How can people say the built-in Windows searching is o.k. when it takes f@$@%! (sorry) ages to saerch and won’t find anything anyway because of different bugs and restrictions.
And besides the fact that “Locate32” is free (which is always cool) it might not do what you like…
We need full multi-format indexing and in-document fast searching…. yes it is me who posted about ISYS:Desktop above
Does anyone have experiences with any other proper (preferably free( or cheap)/opensource) fast indexing and in-document full-text search applications??
Thanks.
DI
Who realy needs it? Seems to me the software industry is indeed in some sort of a crisis.How long is grep ,find locate
part of UNIX,*.BSD,Linux?It’s nothing new besides a GUI.
I think the issue here is to search by contents and not by file metadata, therefore, mentioning “locate”-like tools is irrelevant.
Bye
When your system contains >200,000 files in >60 GB, these built-in searches can take up minutes and minutes of hard disk abuse. When I want to locate a text withhin a file, I want the result now, not after I get coffee.

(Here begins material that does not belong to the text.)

0.8515], ["Zr", 0.9353, 0.0857, 0.8743], ["N", 0.0757, 0.5965, 0.8442], ["Zr", 0.4848, 0.1588, 0.9293], ["O", 0.9784, 0.6496, 0.718], ["Ti", 0.0307, 0.348, 0.6854], ["O", 0.0816, 0.461, 0.719], ["N", 0.3309, 0.9302, 0.8469], ["Zr", 0.3453, 0.521, 0.9344], ["O", 0.5231, 0.5463, 0.8563], ["O", 0.7586, 0.1879, 0.7589], ["N", 0.9206, 0.2906, 0.8051], ["O", 0.981, 0.2806, 0.8731], ["O", 0.9584, 0.9686, 0.6697], ["Ti", 0.4596, 0.2964, 0.7563], ["Zr", 0.3431, 0.2933, 0.866], ["O", 0.1673, 0.8379, 0.6718], ["Zr", 0.0797, 0.2404, 0.8127], ["N", 0.7936, 0.5726, 0.828], ["Ti", 0.4997, 0.9379, 0.8614], ["O", 0.7627, 0.679, 0.7272], ["O", 0.8862, 0.0566, 0.829], ["N", 0.4199, 0.4668, 0.7992], ["N", 0.6134, 0.0915, 0.8375], ["O", 0.3738, 0.6788, 0.7965], ["N", 0.0427, 0.0598, 0.7845], ["N", 0.4689, 0.1931, 0.7196], ["O", 0.4979, 0.7171, 0.9108], ["Ti", 0.1981, 0.9437, 0.8815], ["O", 0.328, 0.6885, 0.6736], ["Zr", 0.3362, 0.3164, 0.6938], ["Zr", 0.5946, 0.9123, 0.9268], ["O", 0.937, 0.5865, 0.9039], ["O", 0.4828, 0.4551, 0.6694], ["O", 0.1911, 0.5424, 0.9048]]}, "structure_after_r2scan": {"lattice_angstrom": [[9.567, 5.524, 0.0], [-9.567, 5.524, 0.0], [0.0, 0.0, 44.648]], "sites_fractional": [["Ga", 0.0043, 0.5031, 0.6271], ["Ga", 0.166, 0.8319, 0.6294], ["Ga", 0.9978, 0.9971, 0.6289], ["Ga", 0.1726, 0.3359, 0.6293], ["Ga", 0.3327, 0.6675, 0.6303], ["Ga", 0.3301, 0.163, 0.6274], ["Ga", 0.5015, 0.4972, 0.6303], ["Ga", 0.6681, 0.836, 0.6276], ["Ga", 0.4963, 0.0012, 0.6278], ["Ga", 0.6689, 0.333, 0.6274], ["Ga", 0.8354, 0.666, 0.6285], ["Ga", 0.8398, 0.1714, 0.6249], ["N", 0.171, 0.6703, 0.6139], ["N", 0.3305, 0.9984, 0.6134], ["N", 0.1645, 0.1654, 0.6144], ["N", 0.3384, 0.5046, 0.6151], ["N", 0.4987, 0.8342, 0.6148], ["N", 0.4999, 0.3298, 0.6143], ["N", 0.6663, 0.6665, 0.6153], ["N", 0.8345, 0.0003, 0.6131], ["N", 0.6667, 0.1647, 0.6141], ["N", 0.834, 0.4983, 0.613], ["N", 0.0019, 0.834, 0.614], ["N", 0.008, 0.3383, 0.6126], ["Ga", 0.1678, 0.6677, 0.5705], ["Ga", 0.3323, 0.9994, 0.5701], ["Ga", 0.1658, 0.1665, 0.5706], ["Ga", 0.3341, 0.5011, 0.5711], ["Ga", 0.4992, 0.8329, 0.5707], ["Ga", 0.5, 0.3331, 0.5705], ["Ga", 0.6664, 0.6661, 0.571], ["Ga", 0.8338, 0.9995, 0.5698], ["Ga", 0.6662, 0.1663, 0.5701], ["Ga", 0.8337, 0.5, 0.5699], ["Ga", 0.0007, 0.8336, 0.5706], ["Ga", 0.0022, 0.3349, 0.5697], ["N", 0.0, 0.5, 0.5559], ["N", 0.1667, 0.8333, 0.5559], ["N", 0.0, 0.0, 0.5559], ["N", 0.1667, 0.3333, 0.5559], ["N", 0.3333, 0.6667, 0.5559], ["N", 0.3333, 0.1667, 0.5559], ["N", 0.5, 0.5, 0.5559], ["N", 0.6667, 0.8333, 0.5559], ["N", 0.5, 0.0, 0.5559], ["N", 0.6667, 0.3333, 0.5559], ["N", 0.8333, 0.6667, 0.5559], ["N", 0.8333, 0.1667, 0.5559], ["Ga", 0.0, 0.5, 0.5121], ["Ga", 0.1667, 0.8333, 0.5121], ["Ga", 0.0, 0.0, 0.5121], ["Ga", 0.1667, 0.3333, 0.5121], ["Ga", 0.3333, 0.6667, 0.5121], ["Ga", 0.3333, 0.1667, 0.5121], ["Ga", 0.5, 0.5, 0.5121], ["Ga", 0.6667, 0.8333, 0.5121], ["Ga", 0.5, 0.0, 0.5121], ["Ga", 0.6667, 0.3333, 0.5121], ["Ga", 0.8333, 0.6667, 0.5121], ["Ga", 0.8333, 0.1667, 0.5121], ["N", 0.1667, 0.6667, 0.4977], ["N", 0.3333, 1.0, 0.4977], ["N", 0.1667, 0.1667, 0.4977], ["N", 0.3333, 0.5, 0.4977], ["N", 0.5, 0.8333, 0.4977], ["N", 0.5, 0.3333, 0.4977], ["N", 0.6667, 0.6667, 0.4977], ["N", 0.8333, 1.0, 0.4977], ["N", 0.6667, 0.1667, 0.4977], ["N", 0.8333, 0.5, 0.4977], ["N", 0.0, 0.8333, 0.4977], ["N", 1.0, 0.3333, 0.4977], ["Ga", 0.1667, 0.6667, 0.4539], ["Ga", 0.3333, 1.0, 0.4539], ["Ga", 0.1667, 0.1667, 0.4539], ["Ga", 0.3333, 0.5, 0.4539], ["Ga", 0.5, 0.8333, 0.4539], ["Ga", 0.5, 0.3333, 0.4539], ["Ga", 0.6667, 0.6667, 0.4539], ["Ga", 0.8333, 1.0, 0.4539], ["Ga", 0.6667, 0.1667, 0.4539], ["Ga", 0.8333, 0.5, 0.4539], ["Ga", 0.0, 0.8333, 0.4539], ["Ga", 1.0, 0.3333, 0.4539], ["N", 0.0, 0.5, 0.4396], ["N", 0.1667, 0.8333, 0.4396], ["N", 0.0, 0.0, 0.4396], ["N", 0.1667, 0.3333, 0.4396], ["N", 0.3333, 0.6667, 0.4396], ["N", 0.3333, 0.1667, 0.4396], ["N", 0.5, 0.5, 0.4396], ["N", 0.6667, 0.8333, 0.4396], ["N", 0.5, 0.0, 0.4396], ["N", 0.6667, 0.3333, 0.4396], ["N", 0.8333, 0.6667, 0.4396], ["N", 0.8333, 0.1667, 0.4396], ["Ga", 0.0, 0.5, 0.3957], ["Ga", 0.1667, 0.8333, 0.3957], ["Ga", 0.0, 0.0, 0.3957], ["Ga", 0.1667, 0.3333, 0.3957], ["Ga", 0.3333, 0.6667, 0.3957], ["Ga", 0.3333, 0.1667, 0.3957], ["Ga", 0.5, 0.5, 0.3957], ["Ga", 0.6667, 0.8333, 0.3957], ["Ga", 0.5, 0.0, 0.3957], ["Ga", 0.6667, 0.3333, 0.3957], ["Ga", 0.8333, 0.6667, 0.3957], ["Ga", 0.8333, 0.1667, 0.3957], ["N", 0.1667, 0.6667, 0.3814], ["N", 0.3333, 1.0, 0.3814], ["N", 0.1667, 0.1667, 0.3814], ["N", 0.3333, 0.5, 0.3814], ["N", 0.5, 0.8333, 0.3814], ["N", 0.5, 0.3333, 0.3814], ["N", 0.6667, 0.6667, 0.3814], ["N", 0.8333, 1.0, 0.3814], ["N", 0.6667, 0.1667, 0.3814], ["N", 0.8333, 0.5, 0.3814], ["N", 0.0, 0.8333, 0.3814], ["N", 1.0, 0.3333, 0.3814], ["H", 0.3333, 1.0, 0.3586], ["H", 0.1667, 0.1667, 0.3586], ["H", 0.3333, 0.5, 0.3586], ["H", 0.5, 0.8333, 0.3586], ["H", 0.6667, 0.6667, 0.3586], ["H", 0.6667, 0.1667, 0.3586], ["H", 0.8333, 0.5, 0.3586], ["H", 0.0, 0.8333, 0.3586], ["H", 1.0, 0.3333, 0.3586], ["Ga", 0.9913, 0.5015, 0.9984], ["Ga", 0.1639, 0.8312, 0.9993], ["Ga", 0.0064, 0.0015, 0.0022], ["Ga", 0.1695, 0.3333, 0.9989], ["Ga", 0.3234, 0.6609, 0.9992], ["Ga", 0.3328, 0.1669, 0.9995], ["Ga", 0.4979, 0.503, 0.9988], ["Ga", 0.6696, 0.8346, 0.9999], ["Ga", 0.4981, 0.9975, 0.9988], ["Ga", 0.6621, 0.3335, 0.0003], ["Ga", 0.8333, 0.6698, 0.0002], ["Ga", 0.8337, 0.1674, 0.0073], ["N", 0.1603, 0.6626, 0.0147], ["N", 0.3336, 0.9991, 0.0136], ["N", 0.1694, 0.1686, 0.0155], ["N", 0.3317, 0.5011, 0.0148], ["N", 0.4978, 0.8302, 0.0125], ["N", 0.4971, 0.3351, 0.0141], ["N", 0.6665, 0.6687, 0.0143], ["N", 0.8363, 0.0016, 0.0153], ["N", 0.6647, 0.1658, 0.0143], ["N", 0.8273, 0.5, 0.0146], ["N", 0.9994, 0.8318, 0.0154], ["N", 0.0005, 0.337, 0.0131], ["Ga", 0.166, 0.6663, 0.0578], ["Ga", 0.3328, 0.9997, 0.0575], ["Ga", 0.1679, 0.1676, 0.0584], ["Ga", 0.3337, 0.5005, 0.0578], ["Ga", 0.499, 0.8322, 0.0572], ["Ga", 0.4989, 0.334, 0.0577], ["Ga", 0.6664, 0.6662, 0.0578], ["Ga", 0.8338, 0.9986, 0.0592], ["Ga", 0.6645, 0.1666, 0.0587], ["Ga", 0.8329, 0.5005, 0.058], ["Ga", 0.0001, 0.8323, 0.0584], ["Ga", 0.0028, 0.3365, 0.0581], ["N", 0.0, 0.5, 0.0725], ["N", 0.1667, 0.8333, 0.0725], ["N", 0.0, 0.0, 0.0725], ["N", 0.1667, 0.3333, 0.0725], ["N", 0.3333, 0.6667, 0.0725], ["N", 0.3333, 0.1667, 0.0725], ["N", 0.5, 0.5, 0.0725], ["N", 0.6667, 0.8333, 0.0725], ["N", 0.5, 0.0, 0.0725], ["N", 0.6667, 0.3333, 0.0725], ["N", 0.8333, 0.6667, 0.0725], ["N", 0.8333, 0.1667, 0.0725], ["Ga", 0.0, 0.5, 0.1163], ["Ga", 0.1667, 0.8333, 0.1163], ["Ga", 0.0, 0.0, 0.1163], ["Ga", 0.1667, 0.3333, 0.1163], ["Ga", 0.3333, 0.6667, 0.1163], ["Ga", 0.3333, 0.1667, 0.1163], ["Ga", 0.5, 0.5, 0.1163], ["Ga", 0.6667, 0.8333, 0.1163], ["Ga", 0.5, 0.0, 0.1163], ["Ga", 0.6667, 0.3333, 0.1163], ["Ga", 0.8333, 0.6667, 0.1163], ["Ga", 0.8333, 0.1667, 0.1163], ["N", 0.1667, 0.6667, 0.1307], ["N", 0.3333, 1.0, 0.1307], ["N", 0.1667, 0.1667, 0.1307], ["N", 0.3333, 0.5, 0.1307], ["N", 0.5, 0.8333, 0.1307], ["N", 0.5, 0.3333, 0.1307], ["N", 0.6667, 0.6667, 0.1307], ["N", 0.8333, 1.0, 0.1307], ["N", 0.6667, 0.1667, 0.1307], ["N", 0.8333, 0.5, 0.1307], ["N", 0.0, 0.8333, 0.1307], ["N", 1.0, 0.3333, 0.1307], ["Ga", 0.1667, 0.6667, 0.1745], ["Ga", 0.3333, 1.0, 0.1745], ["Ga", 0.1667, 0.1667, 0.1745], ["Ga", 0.3333, 0.5, 0.1745], ["Ga", 0.5, 0.8333, 0.1745], ["Ga", 0.5, 0.3333, 0.1745], ["Ga", 0.6667, 0.6667, 0.1745], ["Ga", 0.8333, 1.0, 0.1745], ["Ga", 0.6667, 0.1667, 0.1745], ["Ga", 0.8333, 0.5, 0.1745], ["Ga", 0.0, 0.8333, 0.1745], ["Ga", 1.0, 0.3333, 0.1745], ["N", 0.0, 0.5, 0.1888], ["N", 0.1667, 0.8333, 0.1888], ["N", 0.0, 0.0, 0.1888], ["N", 0.1667, 0.3333, 0.1888], ["N", 0.3333, 0.6667, 0.1888], ["N", 0.3333, 0.1667, 0.1888], ["N", 0.5, 0.5, 0.1888], ["N", 0.6667, 0.8333, 0.1888], ["N", 0.5, 0.0, 0.1888], ["N", 0.6667, 0.3333, 0.1888], ["N", 0.8333, 0.6667, 0.1888], ["N", 0.8333, 0.1667, 0.1888], ["Ga", 0.0, 0.5, 0.2327], ["Ga", 0.1667, 0.8333, 0.2327], ["Ga", 0.0, 0.0, 0.2327], ["Ga", 0.1667, 0.3333, 0.2327], ["Ga", 0.3333, 0.6667, 0.2327], ["Ga", 0.3333, 0.1667, 0.2327], ["Ga", 0.5, 0.5, 0.2327], ["Ga", 0.6667, 0.8333, 0.2327], ["Ga", 0.5, 0.0, 0.2327], ["Ga", 0.6667, 0.3333, 0.2327], ["Ga", 0.8333, 0.6667, 0.2327], ["Ga", 0.8333, 0.1667, 0.2327], ["N", 0.1667, 0.6667, 0.247], ["N", 0.3333, 1.0, 0.247], ["N", 0.1667, 0.1667, 0.247], ["N", 0.3333, 0.5, 0.247], ["N", 0.5, 0.8333, 0.247], ["N", 0.5, 0.3333, 0.247], ["N", 0.6667, 0.6667, 0.247], ["N", 0.8333, 1.0, 0.247], ["N", 0.6667, 0.1667, 0.247], ["N", 0.8333, 0.5, 0.247], ["N", 0.0, 0.8333, 0.247], ["N", 1.0, 0.3333, 0.247], ["H", 0.3333, 1.0, 0.2699], ["H", 0.1667, 0.1667, 0.2699], ["H", 0.3333, 0.5, 0.2699], ["H", 0.5, 0.8333, 0.2699], ["H", 0.6667, 0.6667, 0.2699], ["H", 0.6667, 0.1667, 0.2699], ["H", 0.8333, 0.5, 0.2699], ["H", 0.0, 0.8333, 0.2699], ["H", 1.0, 0.3333, 0.2699], ["Ti", 0.8604, 0.5096, 0.6869], ["Zr", 0.3279, 0.4939, 0.7663], ["Zr", 0.9532, 0.3444, 0.759], ["O", 0.9736, 0.2112, 0.7171], ["Ti", 0.1635, 0.7776, 0.8243], ["O", 0.5524, 0.0153, 0.7827], ["Zr", 0.8934, 0.8514, 0.8076], ["Zr", 0.1252, 0.6514, 0.9324], ["Ti", 0.0381, 0.134, 0.75], ["O", 0.1524, 0.8011, 0.9597], ["O", 0.8272, 0.6807, 0.9583], ["O", 0.2838, 0.6347, 0.7424], ["O", 0.3032, 0.1371, 0.6694], ["O", 0.9535, 0.5148, 0.778], ["O", 0.312, 0.3373, 0.9084], ["O", 0.5239, 0.7674, 0.8522], ["Zr", 0.1757, 0.6593, 0.7054], ["O", 0.0044, 0.8809, 0.8949], ["O", 0.6661, 0.0643, 0.7061], ["O", 0.738, 0.645, 0.9026], ["O", 0.5217, 0.0092, 0.9575], ["O", 0.6674, 0.8692, 0.6687], ["O", 0.4649, 0.0032, 0.6694], ["N", 0.8896, 0.9398, 0.729], ["Zr", 0.4188, 0.8208, 0.765], ["N", 0.5654, 0.7981, 0.7351], ["Zr", 0.9062, 0.6782, 0.8675], ["N", 0.3647, 0.1517, 0.7811], ["Zr", 0.449, 0.0766, 0.8132], ["O", 0.747, 0.8963, 0.7863], ["N", 0.518, 0.248, 0.8439], ["O", 0.6972, 0.3346, 0.669], ["O", 0.4942, 0.5282, 0.9586], ["Zr", 0.9559, 0.8173, 0.7008], ["Zr", 0.8312, 0.5854, 0.7582], ["O", 0.7819, 0.3741, 0.7239], ["Ti", 0.6226, 0.5028, 0.8073], ["N", 0.6498, 0.3971, 0.777], ["Zr", 0.7552, 0.074, 0.8021], ["N", 0.5584, 0.0401, 0.8978], ["O", 0.3355, 0.1593, 0.9579], ["Ti", 0.6414, 0.7204, 0.879], ["N", 0.0621, 0.8511, 0.8399], ["Ti", 0.0763, 0.4344, 0.8692], ["N", 0.0163, 0.5065, 0.6695], ["N", 0.3271, 0.1093, 0.897], ["O", 0.4142, 0.4106, 0.7374], ["Ti", 0.3182, 0.0015, 0.6938], ["O", 0.2093, 0.8047, 0.9004], ["O", 0.1589, 0.9234, 0.7206], ["Ti", 0.6456, 0.2231, 0.8688], ["Ti", 0.3995, 0.5728, 0.8327], ["Ti", 0.721, 0.7945, 0.7497], ["N", 0.7572, 0.9121, 0.8998], ["Ti", 0.1902, 0.1877, 0.9362], ["O", 0.1857, 0.1669, 0.8496], ["Zr", 0.8826, 0.448, 0.8219], ["O", 0.1904, 0.1548, 0.7323], ["O", 0.881, 0.1947, 0.6651], ["N", 0.1891, 0.3258, 0.9578], ["O", 0.283, 0.6337, 0.9582], ["N", 0.7235, 0.6663, 0.784], ["Ti", 0.6425, 0.2199, 0.7036], ["N", 0.8499, 0.6531, 0.6695], ["Zr", 0.5099, 0.8534, 0.6953], ["Zr", 0.8355, 0.03, 0.695], ["O", 0.7177, 0.8789, 0.9596], ["O", 0.3566, 0.8704, 0.7203], ["Zr", 0.1788, 0.9828, 0.7649], ["O", 0.031, 0.9991, 0.962], ["Zr", 0.8821, 0.8701, 0.933], ["O", 0.0223, 0.1026, 0.915], ["O", 0.6217, 0.3233, 0.9039], ["N", 0.1895, 0.3425, 0.6721], ["Zr", 0.7702, 0.5012, 0.9321], ["O", 0.6478, 0.3262, 0.9592], ["N", 0.2127, 0.4515, 0.8415], ["O", 0.9959, 0.7841, 0.7774], ["O", 0.8302, 0.3433, 0.8635], ["O", 0.2696, 0.8701, 0.787], ["N", 0.132, 0.3288, 0.7713], ["O", 0.9509, 0.5035, 0.9579], ["O", 0.7961, 0.7948, 0.8523], ["Zr", 0.948, 0.0344, 0.8739], ["N", 0.0544, 0.5975, 0.8443], ["Zr", 0.4872, 0.1506, 0.9296], ["O", 0.9854, 0.6456, 0.7177], ["Ti", 0.0353, 0.3455, 0.6861], ["O", 0.0742, 0.4594, 0.7205], ["N", 0.3316, 0.9137, 0.8463], ["Zr", 0.341, 0.5078, 0.9322], ["O", 0.4981, 0.5269, 0.8638], ["O", 0.8169, 0.1435, 0.76], ["N", 0.9192, 0.2838, 0.8082], ["O", 0.0029, 0.2435, 0.8678], ["O", 0.9607, 0.9677, 0.67], ["Ti", 0.4787, 0.2884, 0.7556], ["Zr", 0.3732, 0.2859, 0.8678], ["O", 0.1723, 0.8369, 0.6714], ["Zr", 0.0887, 0.2467, 0.8184], ["N", 0.7756, 0.5509, 0.8346], ["Ti", 0.4989, 0.9209, 0.8624], ["O", 0.7722, 0.6758, 0.7258], ["O", 0.9031, 0.0441, 0.8292], ["N", 0.426, 0.4619, 0.8042], ["N", 0.6193, 0.0698, 0.8391], ["O", 0.385, 0.675, 0.7961], ["N", 0.0518, 0.0482, 0.7853], ["N", 0.4688, 0.187, 0.7176], ["O", 0.4919, 0.7121, 0.9117], ["Ti", 0.2053, 0.9381, 0.8795], ["O", 0.3364, 0.6919, 0.6729], ["Zr", 0.3394, 0.3135, 0.6951], ["Zr", 0.5978, 0.9049, 0.9271], ["O", 0.9368, 0.5773, 0.905], ["O", 0.4838, 0.4516, 0.6701], ["O", 0.1693, 0.5126, 0.9043]]}, "definitions": "The barrier for holes is the channel's valence edge less the insulator's, and that for electrons is the insulator's conduction edge less the channel's. By our own rule, the glass's valence edge passes over one filled level for every 20 anions, which in oxides usually puts it 0.2 to 0.7 eV under the highest, and with nitrogen can put it further. Its conduction edge passes over up to as many empty levels that are spread over fewer than ten atoms.", "run_times": ["r²SCAN and HSE06 on the channel's crystal (4 atoms): 11 s on 16 vCPUs (Intel Xeon).", "melt, quench and vibrations of the glass with PET-MAD, 6 runs (104 atoms): 2,060 to 2,175 s each on 4 vCPUs (AMD EPYC).", "r²SCAN relaxation of the glass in the DFT code, 6 runs (104 atoms): 117 to 551 s each on 16 vCPUs (AMD EPYC, Intel Xeon).", "levels of the glass in the DFT code, once with HSE06 and twice with dielectric-dependent PBE0, 6 runs (104 atoms): 283 to 658 s each on 16 vCPUs (AMD EPYC, Intel Xeon).", "melt and quench of the insulator on the channel with PET-MAD, 10 runs (285 atoms): 1,115 to 1,453 s each on 16 vCPUs (AMD EPYC, Intel Xeon).", "r²SCAN relaxation of the stack in the DFT code, 10 runs (375 atoms): 290 to 982 s each on 16 vCPUs (AMD EPYC, Intel Xeon)."]}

Plus, with every migration of my system, I create a trail of useless files that I don’t want to throw out, yet I never have the time to rearrange them. If I wanted to view my old “All Your Base are…” flash video, I’m certain that the quickest way right now is, search the web and download again. Even though I’m certain that it’s on my system, somewhere.
What’s new is an index covering every word written on my hard disk, plus some speedy algorithm calculating proximity of different search terms.
Although “new” isn’t the right term. “Available to the masses” is better.
What’s new is an index covering every word written on my hard disk, plus some speedy algorithm calculating proximity of different search terms.
Correct me if i’m wrong, this locale google system new to the masses in fact makes a database out of the whole harddisk?
Mmm me stating BeOS was seen as off-topic by some people– but that simply is not true. Microsoft and Apple are now trying to implement features like WinFS and Spotlight that are simply extra services/layers on top of the OS that facilitate in the searching of files by searching their content- while BeOS with BeFS had that built in on the filesystem level, and therefore it didn’t waste resources like WinFS and Spotlight and others will certainly do.
Therefore, it is not off-topic to mention the OS that has all this lauded functionality built in, without wasting precious resources. For years.
http://haystack.lcs.mit.edu/
They just probably never tried BeOS
[revol@patrick ~]$ time query ‘(MAIL:from==*[Ee]ugenia*)&&(MAIL:subject==*BeOS*)’
/boot/home/mail/tree/BeOS/divers/Open BeOS 20010824233845 Eugenia Loli-Queru
real 0m0.220s
user 0m0.002s
sys 0m0.167s
That’s on a 20G partition with 4843 mails in.
Of course queries don’t work with content of files, but for everything else metadata in indexed attributes is way better anyway. And if I really need to find by content I just find . -type f -exec grep foo {} ; -print.
I cant believe nobody ever mentions this.. Its 10X better then the google desktop tool at the moment, and is usable for everything
http://www.nat.org/dashboard
Some people sure are very slow. The latest push for advanced search tools is not just about finding a specific word document you have misfiled. It is about FAST searching your filesystem by use of an indexing catalog/database and in-document searching. Just look at what beagle is trying to accomplish for the gnome desktop (and will!). It will also search email and IM chats. And that lame comment someone has made about origanising his/her folders and knowing where everything is, sure does not grasp the direction these search application are heading towards. Administration of your folders will not need to be important if such a search tool is fast and intuitive to use.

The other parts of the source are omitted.